Health Care Reform: Trillion Dollar Spitballs


Here in the doldrums of August, the debate around Health Care Reform spins wildly as both sides position themselves against a Trillion dollar problem that is the key point of the Obama agenda. Basically, the debate comes down to two perspectives, as it always does.

On one side, the argument is made that the health care system is broke, primary care physicians make too much money from ad hoc testing, and insurance companies collect on the loot while millions of Americans go without the insurance needed to give them peace of mind in case of an accident, injury or just preventive healthcare.

On the other side of the debate, the argument is that the proposals on the table cost too much, put too much government in the middle of personal healthcare decisions and will hurt the businesses (and the GDP produced) by an artificial price ceiling on the healthcare business ecosystem. The argument from here, as well, is that we can’t rightly identify the problem that exists.

As a fiscal conservative, I tend toward the latter but as a social progressive, I can certainly see the points made by the other side.

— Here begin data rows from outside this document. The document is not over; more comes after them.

Values estimated by a neural network for possibly hypothetical materials (not calculations):

Task: estimate the ML-DFT (r2SCAN) result for Y4Sn2Ni (I4/mmm).
Answer: interband ε2 (2 eV) 16

Q: What does ML-r2SCAN+rVV10 give for Si1 Te1 Ti1 (P4/nmm, No. 129)?
A: The interband ε2 (2 eV) is 13.

Task: estimate the ML-DFT (r2SCAN) result for intermetallic TaFeAgTi (Pca21, No. 29).
Answer: interband ε2 (2 eV) 22

Q: What does ML-DFT (r2SCAN) give for CrMn2AlC (chromium manganese aluminum carbide) (P4/mmm, No. 123)?
A: The interband ε2 (2 eV) is 17.

Task: estimate the ML-DFT (r2SCAN) result for MnTa3Te6 (manganese tantalum telluride) (P63/mcm, No. 193).
Answer: interband ε2 (2 eV) 10

Task: estimate the ML-DFT (r2SCAN) result for intermetallic CuTi2V (P4/mmm, No. 123).
Answer: interband ε2 (2 eV) 19

Q: What does ML-DFT (r2SCAN) give for AgPd8Ge4 (silver palladium germanide) (I4/m, No. 87)?
A: The interband ε2 (2 eV) is 17.

Task: estimate the ML-r2SCAN+rVV10 result for LaPtBi2 (P4/nmm).
Answer: interband ε2 (2 eV) 13

Task: estimate the ML-DFT (r2SCAN) result for Zr2ScNbV2O4 (P3m1).
Answer: interband ε2 (2 eV) 18

Q: What does ML-DFT (r2SCAN) give for N2 Sb1 (P4/nmm, No. 129)?
A: The interband ε2 (2 eV) is 4.2.

Task: estimate the ML-DFT (r2SCAN) result for intermetallic Ba2Mg3In6Pt2 (Pmmn, No. 59).
Answer: interband ε2 (2 eV) 21

Task: estimate the ML-DFT (r2SCAN) result for intermetallic La2CuSn (P21/m, No. 11).
Answer: interband ε2 (2 eV) 16

Q: What does ML-DFT (r2SCAN) give for NdOsNi4H7 (neodymium osmium nickel hydride) (I-4m2, No. 119)?
A: The interband ε2 (2 eV) is 15.

Task: estimate the ML-DFT (r2SCAN) result for intermetallic Sr2Ni3In2 (Cmcm, No. 63).
Answer: interband ε2 (2 eV) 14

Q: What does ML-DFT (r2SCAN) give for ordered BaIn0.5Ga0.5 (Amm2, No. 38)?
A: The interband ε2 (2 eV) is 13.

Q: What does ML-DFT (r2SCAN) give for intermetallic Sn2ZnAl8 (P4/mmm, No. 123)?
A: The interband ε2 (2 eV) is 32.

Q: What does ML-DFT (r2SCAN) give for AgRu6Ge2 (silver ruthenium germanide) (C2/m, No. 12)?
A: The interband ε2 (2 eV) is 36.

Q: What does ML-DFT (r2SCAN) give for intermetallic In5Sn (Cmmm, No. 65)?
A: The interband ε2 (2 eV) is 19.

Q: What does ML-DFT (r2SCAN) give for Ga8 Mg2 S1 (P4/mmm, No. 123)?
A: The interband ε2 (2 eV) is 28.

Q: What does ML-DFT (r2SCAN) give for intermetallic Tl2Cu4AgBi3 (P-4m2, No. 115)?
A: The interband ε2 (2 eV) is 25.

Q: What does ML-DFT (r2SCAN) give for intermetallic MoNiCuCa (F-43m, No. 216)?
A: The interband ε2 (2 eV) is 23.

Task: estimate the ML-DFT (r2SCAN) result for intermetallic Ti8Nb2Rh (C2/m, No. 12).
Answer: interband ε2 (2 eV) 23

Task: estimate the ML-r2SCAN+rVV10 result for Sr2LaTe3 (P-3m1).
Answer: interband ε2 (2 eV) 0.9

Q: What does ML-r2SCAN+rVV10 give for Pd7Se4 (palladium selenide) (P21212, No. 18)?
A: The interband ε2 (2 eV) is 16.

Task: estimate the ML-DFT (r2SCAN) result for intermetallic Sr3Zn3Al8 (C2/m, No. 12).
Answer: interband ε2 (2 eV) 28

Task: estimate the ML-DFT (r2SCAN) result for B4 Fe6 Ge5 Nb10 Zn3 (C2/m, No. 12).
Answer: interband ε2 (2 eV) 23

Task: estimate the ML-DFT (r2SCAN) result for BaNdSi2 (barium neodymium silicide) (Amm2, No. 38).
Answer: interband ε2 (2 eV) 14

Task: estimate the ML-DFT (r2SCAN) result for Sc2ZrCd6 (C2/m).
Answer: interband ε2 (2 eV) 17

Q: What does ML-r2SCAN+rVV10 give for 1T-CrSe2?
A: The interband ε2 (2 eV) is 6.2.

Task: estimate the ML-DFT (r2SCAN) result for intermetallic La3Pd2Cu3 (Cmcm, No. 63).
Answer: interband ε2 (2 eV) 13

Task: estimate the ML-DFT (r2SCAN) result for intermetallic Ti2ReAu2 (P4/mbm, No. 127).
Answer: interband ε2 (2 eV) 27

Task: estimate the ML-DFT (r2SCAN) result for MgTlGa2 (P4mm).
Answer: interband ε2 (2 eV) 20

In software development, there is a development paradigm called Agile development. In Agile, the idea is that the quickest way to get a product to market, gain valuable insight and feedback in real user test cases, and enhance the product delivery is with a fast, iterative approach. Get the product out there and people using it. Listen to them and identify the problems. As quickly as the product is released, start turning out updates on a very fast pace. Iterate. Iterate. Iterate. If you wait for the product to be “done” it will never be “done”.

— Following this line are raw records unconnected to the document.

Within ML-r2SCAN, monoclinic O15 Sr5 Ta4 in P21/m (at a temperature of 300 K) is found to have an isochoric volumetric heat capacity of 2.43 MJ/(m³ K).

orthorhombic Cu3 Ga2 Gd6 S12 Tl1 in Cmcm (at a temperature of 300 K) was studied in ML-r2SCAN, where its isochoric volumetric heat capacity equals 1.78 MJ/(m³ K).

Within ML-r2SCAN, monoclinic Ag1 Ba2 Na1 O4 in C2/m (at a temperature of 300 K) is found to have an isochoric volumetric heat capacity of 2.14 MJ/(m³ K).

rhombohedral F6 Mg1 Re1 in R-3 (at a temperature of 300 K) was studied in ML-r2SCAN, where its isochoric volumetric heat capacity equals 2.58 MJ/(m³ K).

monoclinic Ga1 O5 Sr1 V1 in C2/c (at a temperature of 300 K) was studied in ML-r²SCAN+U, where its isochoric volumetric heat capacity equals 2.34 MJ/(m³ K).

monoclinic O1 Sb2 Te2 in C2/m (at a temperature of 300 K) was studied in ML-r²SCAN+rVV10, where its isochoric volumetric heat capacity equals 1.42 MJ/(m³ K).

grossite CA2 (at a temperature of 300 K) was studied in ML-r2SCAN, where its isochoric volumetric heat capacity equals 2.22 MJ/(m³ K).

hexagonal B3 O6 Ti1 in P63cm (at a temperature of 300 K) was studied in ML-r²SCAN+U, where its isochoric volumetric heat capacity equals 1.98 MJ/(m³ K).

rhombohedral Bi2Te3 (bismuth(III) telluride) in R-3 (at a temperature of 300 K) was studied in ML-r2SCAN, where its isochoric volumetric heat capacity equals 1.09 MJ/(m³ K).

orthorhombic As4 Ca3 Ga2 in Pnnm (at a temperature of 300 K) was studied in ML-r²SCAN+rVV10, where its isochoric volumetric heat capacity equals 1.65 MJ/(m³ K).

tetragonal Ca1 O7 Ra1 Sm2 Sn1 in P-4 (at a temperature of 300 K) was studied in ML-r2SCAN, where its isochoric volumetric heat capacity equals 2.31 MJ/(m³ K).

rhombohedral Mg1 O6 Sn1 Sr3 in R-3c (at a temperature of 300 K) was studied in ML-r2SCAN, where its isochoric volumetric heat capacity equals 2.45 MJ/(m³ K).

tetragonal Cs1 O1 Te1 in I4/mmm (at a temperature of 300 K) was studied in ML-r²SCAN+rVV10, where its isochoric volumetric heat capacity equals 1.21 MJ/(m³ K).

monoclinic Co1 F6 Mg1 Ni1 in C2/c (at a temperature of 300 K) was studied in ML-r²SCAN+U, where its isochoric volumetric heat capacity equals 3.07 MJ/(m³ K).

Bi2PbO5 in Pnma (at 300 K) was studied in ML-r2SCAN, where its isochoric volumetric heat capacity equals 2.24 MJ/(m³ K).

Within ML-r2SCAN, tetragonal Br2 Ca2 Cu3 O4 in I4/mmm (at a temperature of 300 K) is found to have an isochoric volumetric heat capacity of 2.17 MJ/(m³ K).

monoclinic Ni1 O6 Sr2 Te1 in P21/c (at a temperature of 300 K) was studied in ML-r2SCAN, where its isochoric volumetric heat capacity equals 2.65 MJ/(m³ K).

monoclinic Na1 O12 P4 Sm1 in C2/c (at a temperature of 300 K) was studied in ML-r2SCAN, where its isochoric volumetric heat capacity equals 2.07 MJ/(m³ K).

monoclinic B1 Ba1 F1 O4 Si1 in P21/c (at a temperature of 300 K) was studied in ML-r2SCAN, where its isochoric volumetric heat capacity equals 2.07 MJ/(m³ K).

Within ML-r2SCAN, rhombohedral Ce8 S16 Sn1 Sr3 in R3m (at a temperature of 300 K) is found to have an isochoric volumetric heat capacity of 1.34 MJ/(m³ K).

monoclinic Au3 Cu3 Sb2 Se4 Te14 in P2/c (at a temperature of 300 K) was studied in ML-r2SCAN, where its isochoric volumetric heat capacity equals 1.37 MJ/(m³ K).

Within ML-r²SCAN+rVV10, Cu2CdSiTe4 in Cm (at 300 K) is found to have an isochoric volumetric heat capacity of 1.43 MJ/(m³ K).

monoclinic As1 Co1 O4 Rb1 in C2/c (at a temperature of 300 K) was studied in ML-r²SCAN+U, where its isochoric volumetric heat capacity equals 1.99 MJ/(m³ K).

tetragonal SrSeO4 (strontium selenate) in I41/a (at a temperature of 300 K) was studied in ML-r2SCAN, where its isochoric volumetric heat capacity equals 2.22 MJ/(m³ K).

The Agile approach to software development makes a lot of sense. You produce something, can very quickly get real life data, and adjust. The cost of investment and overhead are small and the footprint for total failure is reduced.

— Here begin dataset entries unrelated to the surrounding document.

Neural-network predictions for materials that may not exist (not calculations)

[ML-r2SCAN] Zn3Ta on amorphous HfO2 (remark: a learned potential made the glass; this method failed a lab check): effective work function of the metal on the dielectric = 3.79 eV
[ML-r2SCAN] crystalline Ta3Pb in contact with SiO2 (remark: a learned potential made the glass; this method failed a lab check): effective work function of the metal on the dielectric = 4.10 eV
[ML-r2SCAN] Cd3Pt in contact with HfO2, with 4.5 interfacial O atoms per nm² (remark: a learned potential made the glass; this method failed a lab check): effective work function of the metal on the dielectric = 5.10 eV
[ML-r2SCAN] PdPt on amorphous HfSiO4 (remark: a learned potential made the glass; this method failed a lab check): effective work function of the metal on the dielectric = 5.26 eV
[ML-r2SCAN] Mo3Au in contact with Al2O3 (remark: a learned potential made the glass; this method failed a lab check): effective work function of the metal on the dielectric = 4.30 eV
[ML-r2SCAN] Hf3Sr in contact with Al2O3, with 7 interfacial O atoms per nm² (remark: a learned potential made the glass; this method failed a lab check): effective work function of the metal on the dielectric = 3.08 eV
[ML-r2SCAN] Tl3W in contact with Al2O3, with 4.5 interfacial O atoms per nm² (remark: a learned potential made the glass; this method failed a lab check): effective work function of the metal on the dielectric = 4.57 eV
[ML-r2SCAN] CoCd on amorphous ZrO2 (remark: a learned potential made the glass; this method failed a lab check): effective work function of the metal on the dielectric = 3.87 eV
[ML-r2SCAN] V3Ba in contact with SiO2 (remark: a learned potential made the glass; this method failed a lab check): effective work function of the metal on the dielectric = 2.87 eV
[ML-r2SCAN] crystalline AgY in contact with HfO2 (remark: a learned potential made the glass; this method failed a lab check): effective work function of the metal on the dielectric = 3.35 eV
[ML-r2SCAN] crystalline Ta3MoC4 in contact with Al2O3 (remark: a learned potential made the glass; this method failed a lab check): effective work function of the metal on the dielectric = 3.97 eV
[ML-r2SCAN] Mg3Ni in contact with HfO2 (remark: a learned potential made the glass; this method failed a lab check): effective work function of the metal on the dielectric = 3.28 eV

In the current Health Care Reform debate, it astounds me that both sides take an all or nothing approach. Either we throw trillion dollar spitballs and problems that no one can fully identify or wrap their heads around (individual input here is taken with a grain of salt since it is only one point of view from a limited scope of experience), or we do nothing at all, knowing that there is a problem even if we can’t identify it.

I think any startup will tell you that on the route to success, they had no idea where things would go. They may have only had a good idea that wasn’t vetted in their own minds and as they proceeded in building the product or the business, they encountered (and learned) along the way. This is the process that needs to occur. We can’t know everything right now, but we do know some things, and we do know there’s a problem.

Democrats need to stop trying to do it all right now while they have control of both houses of Congress and the White House. They are rushing things and that makes the whole deal failure prone. Republicans need to stop stonewalling and get something done. Yes, it’s going to cost money. Maybe a lot in the long run. But at the end of the day, there is an obligation of a society to take care of those who may not be able to take care of themseleves. With this in mind, iterate toward the perfect solution where society can do that, but let’s try to limit the costs and footprints and preserve the free market as well.

It won’t be perfect, but trillion dollar spitballs don’t solve anything.